> TASK BRIEF: Line count for "include": give the number of lines in the records below that hold it, and nothing else.

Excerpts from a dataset
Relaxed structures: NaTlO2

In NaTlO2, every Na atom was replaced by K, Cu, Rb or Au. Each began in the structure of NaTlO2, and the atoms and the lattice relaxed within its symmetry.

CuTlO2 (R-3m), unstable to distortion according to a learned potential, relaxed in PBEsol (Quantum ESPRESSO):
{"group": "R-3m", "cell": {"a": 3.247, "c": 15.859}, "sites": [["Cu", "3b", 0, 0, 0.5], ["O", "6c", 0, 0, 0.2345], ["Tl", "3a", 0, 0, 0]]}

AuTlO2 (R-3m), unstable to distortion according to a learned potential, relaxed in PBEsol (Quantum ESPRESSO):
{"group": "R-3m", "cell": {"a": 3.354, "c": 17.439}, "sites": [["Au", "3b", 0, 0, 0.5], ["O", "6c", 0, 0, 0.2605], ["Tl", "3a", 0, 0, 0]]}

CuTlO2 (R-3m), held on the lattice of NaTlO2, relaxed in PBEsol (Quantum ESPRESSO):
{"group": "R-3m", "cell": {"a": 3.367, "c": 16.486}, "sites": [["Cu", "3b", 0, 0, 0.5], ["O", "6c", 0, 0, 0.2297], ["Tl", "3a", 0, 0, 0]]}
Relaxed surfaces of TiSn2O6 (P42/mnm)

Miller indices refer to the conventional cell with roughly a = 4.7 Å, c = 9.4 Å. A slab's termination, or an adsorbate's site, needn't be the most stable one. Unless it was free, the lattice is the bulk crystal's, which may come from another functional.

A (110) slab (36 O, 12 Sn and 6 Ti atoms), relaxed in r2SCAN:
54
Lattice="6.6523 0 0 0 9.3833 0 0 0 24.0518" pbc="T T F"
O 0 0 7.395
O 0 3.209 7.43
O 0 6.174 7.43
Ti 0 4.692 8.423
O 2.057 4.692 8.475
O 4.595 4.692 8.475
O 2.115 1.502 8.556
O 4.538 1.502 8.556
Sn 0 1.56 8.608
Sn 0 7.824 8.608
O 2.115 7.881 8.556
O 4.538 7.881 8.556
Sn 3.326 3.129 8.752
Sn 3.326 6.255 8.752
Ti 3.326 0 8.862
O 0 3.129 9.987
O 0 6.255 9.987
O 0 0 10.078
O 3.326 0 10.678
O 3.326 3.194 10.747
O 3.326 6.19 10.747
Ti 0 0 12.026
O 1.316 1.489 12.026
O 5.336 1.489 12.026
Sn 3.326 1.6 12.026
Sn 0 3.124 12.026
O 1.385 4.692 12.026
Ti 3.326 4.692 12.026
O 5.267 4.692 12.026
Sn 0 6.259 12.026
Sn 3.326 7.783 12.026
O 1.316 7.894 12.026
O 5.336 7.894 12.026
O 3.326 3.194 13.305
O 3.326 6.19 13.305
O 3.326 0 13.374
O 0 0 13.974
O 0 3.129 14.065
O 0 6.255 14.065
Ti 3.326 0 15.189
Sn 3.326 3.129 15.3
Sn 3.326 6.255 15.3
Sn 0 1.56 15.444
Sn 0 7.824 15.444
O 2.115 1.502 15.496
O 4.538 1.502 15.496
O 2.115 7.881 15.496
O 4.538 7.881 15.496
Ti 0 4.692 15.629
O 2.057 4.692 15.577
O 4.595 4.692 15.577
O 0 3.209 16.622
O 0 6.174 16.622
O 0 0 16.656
...
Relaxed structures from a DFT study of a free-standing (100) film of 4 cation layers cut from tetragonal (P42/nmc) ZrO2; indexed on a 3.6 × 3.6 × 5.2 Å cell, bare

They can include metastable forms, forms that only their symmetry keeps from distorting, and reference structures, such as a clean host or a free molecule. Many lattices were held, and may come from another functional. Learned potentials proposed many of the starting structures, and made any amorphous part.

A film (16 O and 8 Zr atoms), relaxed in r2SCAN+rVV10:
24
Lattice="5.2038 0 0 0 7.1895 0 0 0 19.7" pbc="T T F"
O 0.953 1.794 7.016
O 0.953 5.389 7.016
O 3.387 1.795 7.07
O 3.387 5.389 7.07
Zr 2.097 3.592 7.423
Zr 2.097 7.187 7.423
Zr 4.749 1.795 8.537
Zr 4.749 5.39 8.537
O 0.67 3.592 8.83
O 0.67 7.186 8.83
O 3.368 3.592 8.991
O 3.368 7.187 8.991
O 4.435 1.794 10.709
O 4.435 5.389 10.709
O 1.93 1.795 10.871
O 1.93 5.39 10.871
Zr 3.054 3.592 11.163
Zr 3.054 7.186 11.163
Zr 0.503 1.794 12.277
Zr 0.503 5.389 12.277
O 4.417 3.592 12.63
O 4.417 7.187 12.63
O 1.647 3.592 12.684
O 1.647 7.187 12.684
==
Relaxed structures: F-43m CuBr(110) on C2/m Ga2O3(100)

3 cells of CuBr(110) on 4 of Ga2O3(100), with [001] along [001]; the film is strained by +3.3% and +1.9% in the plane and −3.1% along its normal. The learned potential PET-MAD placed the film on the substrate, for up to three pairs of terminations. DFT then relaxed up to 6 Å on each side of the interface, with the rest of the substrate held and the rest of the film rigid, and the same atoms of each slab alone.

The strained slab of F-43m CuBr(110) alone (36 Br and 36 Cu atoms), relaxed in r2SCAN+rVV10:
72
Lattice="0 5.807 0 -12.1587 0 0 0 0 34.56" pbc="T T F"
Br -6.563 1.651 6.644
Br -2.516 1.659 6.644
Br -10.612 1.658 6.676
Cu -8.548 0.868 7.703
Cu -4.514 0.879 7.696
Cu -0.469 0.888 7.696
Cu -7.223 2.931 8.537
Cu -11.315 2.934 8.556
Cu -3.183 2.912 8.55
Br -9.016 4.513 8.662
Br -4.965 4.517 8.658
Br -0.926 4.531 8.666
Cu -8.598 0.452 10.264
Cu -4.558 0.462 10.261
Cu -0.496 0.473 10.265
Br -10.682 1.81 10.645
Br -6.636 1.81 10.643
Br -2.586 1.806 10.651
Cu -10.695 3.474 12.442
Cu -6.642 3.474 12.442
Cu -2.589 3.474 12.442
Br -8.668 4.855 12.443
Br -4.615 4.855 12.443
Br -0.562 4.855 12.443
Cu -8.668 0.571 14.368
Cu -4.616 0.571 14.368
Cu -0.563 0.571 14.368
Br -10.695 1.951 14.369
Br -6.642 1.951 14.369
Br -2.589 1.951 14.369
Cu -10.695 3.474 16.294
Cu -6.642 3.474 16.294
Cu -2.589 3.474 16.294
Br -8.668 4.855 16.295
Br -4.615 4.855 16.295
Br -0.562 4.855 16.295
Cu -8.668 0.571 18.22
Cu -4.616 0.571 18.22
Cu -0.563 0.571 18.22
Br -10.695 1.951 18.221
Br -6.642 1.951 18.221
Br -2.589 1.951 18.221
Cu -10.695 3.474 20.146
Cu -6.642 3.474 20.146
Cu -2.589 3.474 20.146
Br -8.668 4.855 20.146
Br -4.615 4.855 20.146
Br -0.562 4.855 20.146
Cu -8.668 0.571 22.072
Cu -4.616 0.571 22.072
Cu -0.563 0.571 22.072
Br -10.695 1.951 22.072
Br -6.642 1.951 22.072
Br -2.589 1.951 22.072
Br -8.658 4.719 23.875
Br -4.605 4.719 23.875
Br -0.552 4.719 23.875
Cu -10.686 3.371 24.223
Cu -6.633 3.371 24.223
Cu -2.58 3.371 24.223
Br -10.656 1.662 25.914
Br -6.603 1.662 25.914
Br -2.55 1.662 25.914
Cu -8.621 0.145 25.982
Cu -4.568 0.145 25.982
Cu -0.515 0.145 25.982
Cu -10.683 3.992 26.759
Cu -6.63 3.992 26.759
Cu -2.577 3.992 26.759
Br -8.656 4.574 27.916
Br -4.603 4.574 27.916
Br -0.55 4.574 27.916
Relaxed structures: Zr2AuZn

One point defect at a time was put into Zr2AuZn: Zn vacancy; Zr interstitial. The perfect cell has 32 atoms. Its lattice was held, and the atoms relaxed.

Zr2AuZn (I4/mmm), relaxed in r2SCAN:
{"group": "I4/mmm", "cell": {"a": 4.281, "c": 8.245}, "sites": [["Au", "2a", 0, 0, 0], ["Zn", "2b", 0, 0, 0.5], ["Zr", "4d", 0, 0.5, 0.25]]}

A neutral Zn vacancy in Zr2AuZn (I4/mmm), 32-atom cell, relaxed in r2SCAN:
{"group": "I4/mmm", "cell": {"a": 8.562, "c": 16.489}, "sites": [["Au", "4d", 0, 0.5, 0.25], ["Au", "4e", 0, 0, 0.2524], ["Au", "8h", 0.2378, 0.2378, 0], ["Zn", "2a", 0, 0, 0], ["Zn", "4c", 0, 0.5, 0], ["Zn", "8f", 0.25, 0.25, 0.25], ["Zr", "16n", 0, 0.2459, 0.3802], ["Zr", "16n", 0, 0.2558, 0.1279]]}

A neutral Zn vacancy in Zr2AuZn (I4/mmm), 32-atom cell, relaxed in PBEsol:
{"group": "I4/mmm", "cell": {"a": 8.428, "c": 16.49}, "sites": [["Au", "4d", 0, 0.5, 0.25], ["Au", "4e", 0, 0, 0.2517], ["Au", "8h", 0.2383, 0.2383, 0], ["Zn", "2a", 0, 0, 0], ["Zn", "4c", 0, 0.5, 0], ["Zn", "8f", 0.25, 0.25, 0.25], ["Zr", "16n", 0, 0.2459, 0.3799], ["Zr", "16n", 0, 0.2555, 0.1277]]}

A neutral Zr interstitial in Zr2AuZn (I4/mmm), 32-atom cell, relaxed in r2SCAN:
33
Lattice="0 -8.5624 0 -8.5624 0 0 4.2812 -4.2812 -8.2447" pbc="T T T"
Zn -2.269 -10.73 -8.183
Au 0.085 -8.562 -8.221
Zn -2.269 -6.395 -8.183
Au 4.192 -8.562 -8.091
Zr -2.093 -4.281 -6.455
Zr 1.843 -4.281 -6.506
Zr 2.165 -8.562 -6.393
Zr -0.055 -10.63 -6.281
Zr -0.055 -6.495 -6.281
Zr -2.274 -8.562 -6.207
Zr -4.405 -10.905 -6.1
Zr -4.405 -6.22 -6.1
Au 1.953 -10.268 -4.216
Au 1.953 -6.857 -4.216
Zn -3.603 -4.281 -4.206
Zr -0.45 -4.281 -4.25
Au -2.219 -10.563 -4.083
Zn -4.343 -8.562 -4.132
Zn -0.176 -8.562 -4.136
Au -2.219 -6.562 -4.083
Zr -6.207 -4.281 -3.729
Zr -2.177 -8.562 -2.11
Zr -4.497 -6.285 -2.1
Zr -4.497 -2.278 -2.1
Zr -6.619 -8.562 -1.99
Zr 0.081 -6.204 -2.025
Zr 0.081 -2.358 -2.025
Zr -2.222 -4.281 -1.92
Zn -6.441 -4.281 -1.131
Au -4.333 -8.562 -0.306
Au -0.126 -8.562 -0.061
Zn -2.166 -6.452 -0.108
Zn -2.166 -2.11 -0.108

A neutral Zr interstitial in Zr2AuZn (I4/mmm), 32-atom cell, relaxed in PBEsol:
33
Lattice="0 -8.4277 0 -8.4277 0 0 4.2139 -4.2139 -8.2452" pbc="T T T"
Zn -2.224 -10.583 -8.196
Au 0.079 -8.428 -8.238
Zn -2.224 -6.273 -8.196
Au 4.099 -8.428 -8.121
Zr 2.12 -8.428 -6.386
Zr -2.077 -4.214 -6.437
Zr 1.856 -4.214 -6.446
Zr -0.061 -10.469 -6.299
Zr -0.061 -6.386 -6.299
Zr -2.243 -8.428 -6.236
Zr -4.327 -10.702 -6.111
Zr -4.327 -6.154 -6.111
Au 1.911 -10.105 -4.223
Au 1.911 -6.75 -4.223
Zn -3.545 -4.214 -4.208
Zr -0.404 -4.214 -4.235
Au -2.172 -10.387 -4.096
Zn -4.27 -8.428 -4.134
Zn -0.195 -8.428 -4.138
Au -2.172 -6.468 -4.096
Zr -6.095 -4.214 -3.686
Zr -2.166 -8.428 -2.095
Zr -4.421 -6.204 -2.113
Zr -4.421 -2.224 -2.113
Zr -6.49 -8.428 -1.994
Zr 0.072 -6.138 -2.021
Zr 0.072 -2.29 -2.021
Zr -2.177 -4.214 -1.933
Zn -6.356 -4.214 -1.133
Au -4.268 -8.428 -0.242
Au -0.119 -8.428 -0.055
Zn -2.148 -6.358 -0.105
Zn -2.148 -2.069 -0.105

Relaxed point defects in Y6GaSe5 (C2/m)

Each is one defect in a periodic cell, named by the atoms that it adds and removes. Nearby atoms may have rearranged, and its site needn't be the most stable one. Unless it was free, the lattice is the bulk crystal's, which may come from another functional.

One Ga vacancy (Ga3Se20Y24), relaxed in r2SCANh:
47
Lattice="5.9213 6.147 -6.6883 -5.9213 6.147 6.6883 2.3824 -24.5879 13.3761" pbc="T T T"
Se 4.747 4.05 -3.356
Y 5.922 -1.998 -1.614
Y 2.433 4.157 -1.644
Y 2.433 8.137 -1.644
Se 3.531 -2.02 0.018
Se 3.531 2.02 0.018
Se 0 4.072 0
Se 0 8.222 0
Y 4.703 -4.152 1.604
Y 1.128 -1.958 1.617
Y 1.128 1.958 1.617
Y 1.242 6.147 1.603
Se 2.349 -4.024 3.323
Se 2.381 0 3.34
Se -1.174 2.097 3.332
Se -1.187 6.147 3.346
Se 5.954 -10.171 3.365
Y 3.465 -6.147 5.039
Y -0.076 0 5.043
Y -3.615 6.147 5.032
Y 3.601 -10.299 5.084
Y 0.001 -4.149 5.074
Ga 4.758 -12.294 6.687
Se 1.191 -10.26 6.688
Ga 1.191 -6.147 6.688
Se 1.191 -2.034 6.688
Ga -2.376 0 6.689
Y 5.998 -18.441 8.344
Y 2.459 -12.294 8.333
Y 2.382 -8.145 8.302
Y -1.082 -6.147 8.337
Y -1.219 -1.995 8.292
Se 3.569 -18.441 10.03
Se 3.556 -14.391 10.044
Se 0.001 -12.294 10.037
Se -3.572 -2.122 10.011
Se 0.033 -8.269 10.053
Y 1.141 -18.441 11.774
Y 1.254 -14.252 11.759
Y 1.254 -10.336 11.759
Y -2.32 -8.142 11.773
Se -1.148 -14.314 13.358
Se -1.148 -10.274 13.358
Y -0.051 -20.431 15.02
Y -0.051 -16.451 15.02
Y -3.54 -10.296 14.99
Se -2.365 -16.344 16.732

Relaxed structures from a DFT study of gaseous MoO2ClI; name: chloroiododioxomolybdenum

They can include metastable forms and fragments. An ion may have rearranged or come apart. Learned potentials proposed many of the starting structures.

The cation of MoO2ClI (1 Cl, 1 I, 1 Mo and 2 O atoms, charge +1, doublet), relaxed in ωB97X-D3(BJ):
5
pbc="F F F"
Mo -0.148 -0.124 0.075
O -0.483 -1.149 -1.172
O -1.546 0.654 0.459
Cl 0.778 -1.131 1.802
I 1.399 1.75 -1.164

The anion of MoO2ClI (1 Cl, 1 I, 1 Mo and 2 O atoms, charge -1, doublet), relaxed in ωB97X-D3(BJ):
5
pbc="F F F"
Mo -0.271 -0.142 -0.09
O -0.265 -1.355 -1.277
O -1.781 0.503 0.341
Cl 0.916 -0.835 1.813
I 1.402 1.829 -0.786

> THE COMPLETED TASK: 2